Musical Instruments from the South Stoa at Corinth: Type, Function, and Chronology (20 min)


Abigail Bradford, University of Virginia


The date and function of the South Stoa at Corinth has been in question since its discovery in 1896, a question still being explored in recent publications by Kathleen Warner Slane, David Scahill, and Sarah James. The wells located in the South Stoa shops, in particular, present a complex chronology that further complicates the history of the building. One body of evidence, however, has yet to see careful examination in the analysis of the South Stoa: the 12 instrument fragments found in and around the building. The 12 fragments represent three types of wind instruments: the aulos (or “double-pipe”), the side flute (similar to the modern flute), and the salpinx (a type of elongated horn). Out of the 33 South Stoa shops eight produced instrument fragments from their associated wells, and the additional four fragments were found in the immediate area around the stoa. Interestingly, three sets of joins are confirmed among the fragments: one joined aulos (MF 4740 A-B) on display in the Archaeological Museum of Ancient Corinth and two joins (one aulos and one side flute) observed in the fragments in storage. Especially unusual are the presence of the side flute (a relatively rare instrument with strong pastoral connotations) and salpinx (typically used in battle or heralding events), which give serious reason for a reassessment of the activities that took place in and around the South Stoa.

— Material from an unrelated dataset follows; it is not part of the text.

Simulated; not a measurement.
{"case": "B in place of Si at the interface of C54-TiSi₂(111) on Si(001)", "method": "The results below are calculated by density functional theory, and not measured. Each follows the name of its functional. The learned potential PET-MAD relaxed 310 starting structures. From its lowest, undistorted sites and displacements of the best, r²SCAN in our DFT code (PAW, 500 eV, Gaussian smearing of 0.1 eV) relaxed 34 to 0.02 eV/Å on a shifted 3×2 k-mesh, and gave the listed sites' values on 6×4. The slab has a dipole correction. Its two ends are held, at the distance that PET-MAD's relaxation or else the clean cell gave, unless r²SCAN's stress across it was over 0.3 GPa and so reset that. HSE06, also in our DFT code, ran on the whole cell at r²SCAN's structures. Its value is its difference from r²SCAN on 3×2, added to r²SCAN's. Taking that on 2×1 instead moves the energies and shifts that are given by up to 0.02 eV. For 3 of HSE06's sites our DFT code warned that a state with a gap or unpaired electrons might lie lower, which wasn't pursued. Band edges are the bulk crystal's in the same functional, placed in the cell by the potential at its atoms. For the lower density, only each region's lowest site, and any undistorted rival of a distorted one, were relaxed again by r²SCAN in a wider cell, with spin where they had it and values on 3×3. The meshes leave a change of under about 0.03 eV between the densities unresolved. A site has spin only where a moment is given. Nothing has spin–orbit coupling.", "check_against_measurements": "This method failed its check against measurements: r²SCAN missed 14 segregation and partition energies at silicides and germanides by 0.46 eV (root mean square), against 0.28 eV for guessing zero, though nearly all of those rest on one study each and about half weren't at equilibrium. Its shifts at the lowest site missed 22 measured changes in the effective barrier, mostly at unknown densities of dopant, by 0.26 eV, against 0.29 eV for guessing no change, and had the right sign for only 11 of the 15 that were 0.1 eV or more. No measurement tested the segregation energy from the semiconductor's interior, which site is lowest, the barriers themselves, or any value in HSE06 or at the lower density.", "numerical_checks": "In 24 cases at contacts, r²SCAN single points in VASP came within 0.08 eV of our DFT code's for one segregation energy each and any shift, and a finer k-mesh moved those by up to 0.04 eV. A longer search found no lower site for that energy but for a form of Se in Si that only a dense sheet can take. A slab thinner by a fifth moved four dopants' energies at one contact by up to 0.07 eV from the semiconductor's interior and 0.13 eV from the metal's.", "limits": "This is one ordered interface at 0 K, with one dopant atom in each cell. It has no steps, dislocations, vacancies, clusters or second phases, which can dominate a real sample, and nothing tests whether so much of the dopant would dissolve.", "interface": "Calculated figures here are r²SCAN's, unless another method is named. C54-TiSi₂ (space group Fddd, with a = 8.23, b = 4.78 and c = 8.52 Å before straining) is laid with its (111) face on Si(001), and its [1 0 −1] direction along the semiconductor's [1 1 0]. The semiconductor has r²SCAN's own lattice, and the contact is strained to fit it, by −2.5% along that direction and +1.2% across it, with a shear strain of 1.3%. That leaves it under a mean compression of 1.7 GPa, which a relaxed film lacks. That stress raises a dopant's energy inside the contact by about 0.05 eV for each 5 Å³ that it adds, and does the opposite for one that shrinks the crystal. This orientation was picked because it fits a small cell, and needn't be the one in which a real film grows. The Si ends in a plane of 6 Si, with 2 bonds between those atoms. The next plane has 1 Si, and the one over it 4 Ti and 3 Si. At the interface, 1 Si lies off the contact's own sites, and is counted with it. The bonds from the semiconductor to the contact, up to 1.2 times the sum of the covalent radii, are 19 Si–Ti of 2.52 to 3.12 Å and 5 Si–Si of 2.36 to 2.57 Å. The slab has 30 Å of the semiconductor under 16 Å of the contact. The contact's far face is held on the strained crystal's sites, and is bare. Hydrogen closes every bond of the semiconductor's far face. The learned potential PET-MAD searched over where each crystal ends and how the two lie, with single atoms of Ti and Si added or removed, and r²SCAN relaxed 10 of its lowest structures. The lowest of those was taken. Short anneals with that potential then found no lower arrangement of the same atoms. The search may have missed a lower structure, and kept only abrupt ones, so any mixing or further reaction of the two crystals is left out. The structure wasn't compared with a measured one.", "definitions": "The segregation energy is that of the cell with B on the lowest site found at the interface, less that with it on the lowest found in one side's interior, both in place of Si. It is negative where the dopant prefers the interface, which reaches from about 4.0 Å under the boundary to 3.9 Å over it. The boundary is the height at which Si, below, meets C54-TiSi₂. The energies in sites count from that lowest site at the interface. Every cell is neutral and has one dopant, so in an interior too the dopants form a sheet. Its carriers can pass to the other side, 1 to 2 nm away, so that reference isn't a bulk crystal's at a set Fermi level. The shift is the doped cell's barrier for electrons less the clean cell's, from the electrostatic potential at the deep atoms of each side, so that it includes any band bending in the first 1 to 2 nm. The barrier for holes changes by as much the other way. A barrier lies between the Fermi level and a band edge of bulk Si, and is negative where the Fermi level is in that band. B was also tried in place of Ti or as an interstitial, with DFT only where the potential put that near the lowest. Sites that replace different atoms are compared at the chemical potentials that the crystals Si and TiSi₂ set.", "warnings": ["Some of these results are doubtful; see the notes after them."], "dopant_density_in_1e14_per_cm2": 1.12, "segregation_energy_eV": {"from the interior of Si": {"r2SCAN": -1.24, "HSE06": -1.42}, "from the interior of C54-TiSi₂": {"r2SCAN": -1.9, "HSE06": -1.99}}, "electron_barrier_shift_eV": {"r2SCAN": 0.08, "HSE06": 0.09}, "lowest_site_at_the_interface": {"relaxed_in": "r2SCAN", "place": "the first atomic layer of Si", "sort": "in place of Si", "height_over_the_boundary_A": -1.0, "neighbours": "4 Si at 2.02 to 2.07 Å and 1 Ti at 2.39 Å", "replaces_atom": 142}, "partition_energy_eV": {"inside C54-TiSi₂ less inside Si": {"r2SCAN": 0.66, "HSE06": 0.58}}, "barriers_eV": {"r2SCAN": {"clean": {"for electrons": 0.34, "for holes": 0.44}, "doped": {"for electrons": 0.42, "for holes": 0.36}}, "HSE06": {"clean": {"for electrons": 0.49, "for holes": 0.66}, "doped": {"for electrons": 0.58, "for holes": 0.57}}}, "at_a_lower_density_in_r2SCAN": {"dopant_density_in_1e14_per_cm2": 0.56, "segregation_energy_eV": {"from the interior of Si": -1.06, "from the interior of C54-TiSi₂": -1.88}, "electron_barrier_shift_eV": 0.05, "neighbours_at_the_interface": "4 Si at 2.02 to 2.07 Å and 1 Ti at 2.42 Å"}, "over_all_sorts_of_site_in_r2SCAN": {"lowest_sort": {"at the interface": "in place of Si", "inside Si": "in place of Si", "inside C54-TiSi₂": "as an interstitial"}, "segregation_energy_eV": {"from the interior of Si": -1.24, "from the interior of C54-TiSi₂": -1.01}, "electron_barrier_shift_eV": 0.08}, "sites": [{"relaxed_in": "r2SCAN", "place": "the interior of Si", "sort": "in place of Si", "height_over_the_boundary_A": -14.2, "neighbours": "4 Si at 2.08 to 2.10 Å", "replaces_atom": 98, "counts_as_the_interface": false, "energy_eV": {"r2SCAN": 1.24, "HSE06": 1.42}, "raises_the_upper_ends_levels_against_the_lowers_by_eV": {"r2SCAN": -0.51}}, {"relaxed_in": "r2SCAN", "place": "the seventh atomic layer of Si", "sort": "in place of Si", "height_over_the_boundary_A": -8.8, "neighbours": "4 Si at 2.07 to 2.10 Å", "replaces_atom": 102, "counts_as_the_interface": false, "energy_eV": {"r2SCAN": 1.05}, "raises_the_upper_ends_levels_against_the_lowers_by_eV": {"r2SCAN": -0.48}}, {"relaxed_in": "r2SCAN", "place": "the third atomic layer of Si", "sort": "in place of Si", "height_over_the_boundary_A": -3.3, "neighbours": "4 Si at 2.05 to 2.09 Å", "replaces_atom": 148, "counts_as_the_interface": true, "energy_eV": {"r2SCAN": 0.57, "HSE06": 0.59}, "electron_barrier_shift_eV": {"r2SCAN": 0.3, "HSE06": 0.34}}, {"relaxed_in": "r2SCAN", "place": "the second atomic layer of Si", "sort": "in place of Si", "height_over_the_boundary_A": -2.1, "neighbours": "4 Si at 2.03 to 2.09 Å and 1 Ti at 2.96 Å", "replaces_atom": 137, "largest_move_of_another_atom_A": 0.7, "counts_as_the_interface": true, "energy_eV": {"r2SCAN": 0.51}, "electron_barrier_shift_eV": {"r2SCAN": 0.13}}, {"relaxed_in": "r2SCAN", "place": "the first atomic layer of Si", "sort": "in place of Si", "height_over_the_boundary_A": -1.0, "neighbours": "4 Si at 2.02 to 2.07 Å and 1 Ti at 2.39 Å", "replaces_atom": 142, "counts_as_the_interface": true, "energy_eV": {"r2SCAN": 0.0, "HSE06": 0.0}, "electron_barrier_shift_eV": {"r2SCAN": 0.08, "HSE06": 0.09}}, {"relaxed_in": "r2SCAN", 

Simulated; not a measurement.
{"formula": "La2Mo3O12", "space_group": "C2/c", "property": "electric field gradients and quadrupole couplings", "method": {"name": "r²SCAN", "program": "dft", "known_error": "In our tests on 74 crystals, 83 quadrupole couplings of various elements lay typically 10% from the measured ones, and within 25% four times in five, though small ones can be far off."}, "notes": ["The gradients are for atoms at rest. Vzz is the tensor's principal value of largest size. A coupling is the size of eQVzz/h, for the isotope's tabulated quadrupole moment Q (Stone, IAEA, INDC(NDS)-0833, 2021). A site's number counts its element's sites in the structure's order.", "The remaining notes are on the crystal's structure and ground state.", "In a wide-gap oxide of Ti, V, Nb, Ta, Mo or W, the gap in r²SCAN is typically 0 to 15% below the measured edge of absorption, by our tests."], "structure": {"cell": {"a": 7.594, "b": 11.909, "c": 12.035, "beta": 108.26}, "sites": [["La", "8f", 0.1706, 0.1236, 0.0908], ["Mo", "4e", 0, 0.8751, 0.25], ["Mo", "8f", 0.1656, 0.3708, 0.5746], ["O", "8f", 0.0169, 0.447, 0.9007], ["O", "8f", 0.0621, 0.2748, 0.4616], ["O", "8f", 0.1203, 0.2036, 0.8797], ["O", "8f", 0.157, 0.0442, 0.4576], ["O", "8f", 0.1622, 0.0385, 0.7168], ["O", "8f", 0.232, 0.1978, 0.291]], "relaxed_in": "r²SCAN", "starting_structure": "a calculated one from the Materials Project"}, "values": {"sites": {"La": {"Vzz_1e21_V_per_m2": -7.31, "asymmetry": 0.36, "Vzz_axis": "at 31° to its shortest bond (to O)", "isotope": "139La", "quadrupole_coupling_size_MHz": 36.4, "highest_NQR_line_MHz": 7.7}, "Mo1": {"Vzz_1e21_V_per_m2": -6.32, "asymmetry": 0.36, "isotope": "95Mo", "quadrupole_coupling_size_MHz": 3.36, "highest_NQR_line_MHz": 0.985}, "Mo2": {"Vzz_1e21_V_per_m2": 7.55, "asymmetry": 0.5, "isotope": "95Mo", "quadrupole_coupling_size_MHz": 4.02, "highest_NQR_line_MHz": 1.15}, "O1": {"Vzz_1e21_V_per_m2": 2.12, "asymmetry": 0.71, "isotope": "17O", "quadrupole_coupling_size_MHz": 1.31, "highest_NQR_line_MHz": 0.365}, "O2": {"Vzz_1e21_V_per_m2": 2.72, "asymmetry": 0.18, "isotope": "17O", "quadrupole_coupling_size_MHz": 1.68, "highest_NQR_line_MHz": 0.501}, "O3": {"Vzz_1e21_V_per_m2": 3.27, "asymmetry": 0.7, "isotope": "17O", "quadrupole_coupling_size_MHz": 2.03, "highest_NQR_line_MHz": 0.564}, "O4": {"Vzz_1e21_V_per_m2": 3.52, "asymmetry": 0.36, "isotope": "17O", "quadrupole_coupling_size_MHz": 2.18, "highest_NQR_line_MHz": 0.637}, "O5": {"Vzz_1e21_V_per_m2": 2.17, "asymmetry": 0.33, "isotope": "17O", "quadrupole_coupling_size_MHz": 1.34, "highest_NQR_line_MHz": 0.395}, "O6": {"Vzz_1e21_V_per_m2": 2.27, "asymmetry": 0.72, "isotope": "17O", "quadrupole_coupling_size_MHz": 1.4, "highest_NQR_line_MHz": 0.389}}}, "ground_state": {"method": "r²SCAN", "program": "dft", "energy_above_hull_meV_per_atom": 0, "magnetic_order": "none"}, "run_times": {"this_property": ["r²SCAN single point with electric field gradients (34 atoms, 75 k-points): 17 s on 16 vCPUs (AMD EPYC)."]}}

The proposed paper will utilize the instrument fragments as additional chronological tools for reconstructing the history of the building (largely corroborating a construction date of 300–275 B.C.E. proposed by Slane and originally established by McPhee and Pemberton in Corinth VII.6) as well as painting a richer picture of the musical culture in Corinth (and indeed across Greece) that began to flourish in the Hellenistic period.